Hi everyone,
I have been working with Jayes about 3 years and I love it. I work with thousands of nodes and sometimes I have nodes with lots of parent nodes.
I have modified my heap memory size and I have reached my limits. I also created a heap dump and I received a "problem suspected" message given below, which might be a memory leak I am not sure:
The thread java.lang.Thread @ 0x6000762b8 main keeps local variables with total size 5,578,598,448 (99.42%) bytes.
The memory is accumulated in one instance of
"org.eclipse.recommenders.jayes.factor.AbstractFactor[]" loaded by
"sun.misc.Launcher$AppClassLoader @ 0x600013810".
The stacktrace of this Thread is available. See stacktrace.
Keywordsorg.eclipse.recommenders.jayes.factor.AbstractFactor[]
sun.misc.Launcher$AppClassLoader @ 0x600013810
From total size I guess you can see how large Bayesian nets that I am dealing with and this is only one of the smallest one :)

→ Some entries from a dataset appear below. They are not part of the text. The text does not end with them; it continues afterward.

DFT results

orthorhombic TiVGe2 (Pmmm); PET-MAD-S 1.6 (machine-learned potential) (remark: without LO-TO splitting); highest phonon wavenumber at q = 0 (without LO–TO splitting) 357 cm⁻¹
Sc2Ga2As3N (I4/mmm); MACE-MPA-0 (machine-learned potential) (remark: without LO-TO splitting); highest phonon wavenumber at q = 0 (without LO–TO splitting) 503 cm⁻¹
tetragonal ordered Hg0.5Zn0.5Te (P-4m2), uniaxial [110] strain of -2.25%; GGA-PBEsol (remark: without LO-TO splitting); highest phonon wavenumber at q = 0 (without LO–TO splitting) 177 cm⁻¹
Cd5S2Se2Te (I-4m2), -1.5% uniaxial strain along [001]; GGA-PBEsol (remark: without LO-TO splitting); highest phonon wavenumber at q = 0 (without LO–TO splitting) 266 cm⁻¹
rutile SnO2 (P42/mnm), -0.75% biaxial strain parallel to (110); PET-MAD-S 1.6+D3(BJ) (machine-learned potential) (remark: without LO-TO splitting); highest phonon wavenumber at q = 0 (without LO–TO splitting) 784 cm⁻¹ [experiment: unstrained SnO2 (rutile, P42/mnm): highest zone-centre phonon = 782 cm⁻¹ (single crystal, B2g)]
orthorhombic ordered PtGe0.5Si0.5 (Pmc21); PET-MAD-S 1.6 (machine-learned potential) (remark: without LO-TO splitting); highest phonon wavenumber at q = 0 (without LO–TO splitting) 360 cm⁻¹
cubic Cs2SBrF6 (Fm-3m); PET-MAD-S 1.6 (machine-learned potential) (remark: without LO-TO splitting); highest phonon wavenumber at q = 0 (without LO–TO splitting) 610 cm⁻¹
rhombohedral SiC (R-3m), uniaxial [11-20] strain of +0.8%; AM05 (remark: without LO-TO splitting); highest phonon wavenumber at q = 0 (without LO–TO splitting) 935 cm⁻¹ [experiment: unstrained SiC (3C (zinc blende), F-43m): highest zone-centre phonon = 797.5 cm⁻¹ (292 K, FTIR reflectance)]
PbSn (Pmma); GGA-PBEsol (remark: without LO-TO splitting); highest phonon wavenumber at q = 0 (without LO–TO splitting) 167 cm⁻¹
cubic MgTlH3 (Pm-3m); GGA-PBE (remark: without LO-TO splitting); highest phonon wavenumber at q = 0 (without LO–TO splitting) 1101 cm⁻¹
tetragonal ordered Si0.5Ge0.25Sn0.25 (P-4m2), -2% biaxial strain parallel to (001); GGA-PBEsol (remark: without LO-TO splitting); highest phonon wavenumber at q = 0 (without LO–TO splitting) 385 cm⁻¹
hexagonal LaH2F (P6/mmm), uniaxial [11-20] strain of +1.6%; GGA-PBEsol (remark: without LO-TO splitting); highest phonon wavenumber at q = 0 (without LO–TO splitting) 1116 cm⁻¹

As a solution I thought if using Apache Spark would solve this problem. I read that Spark supports many machine learning tools and they all have integration. So I was wondering if there is such existing integration or is it possible to use Bayesian nets on a distributed system. If it can be distributed, how can it be distributed to the slaves in a distributed system.
Best Regards,
Ekin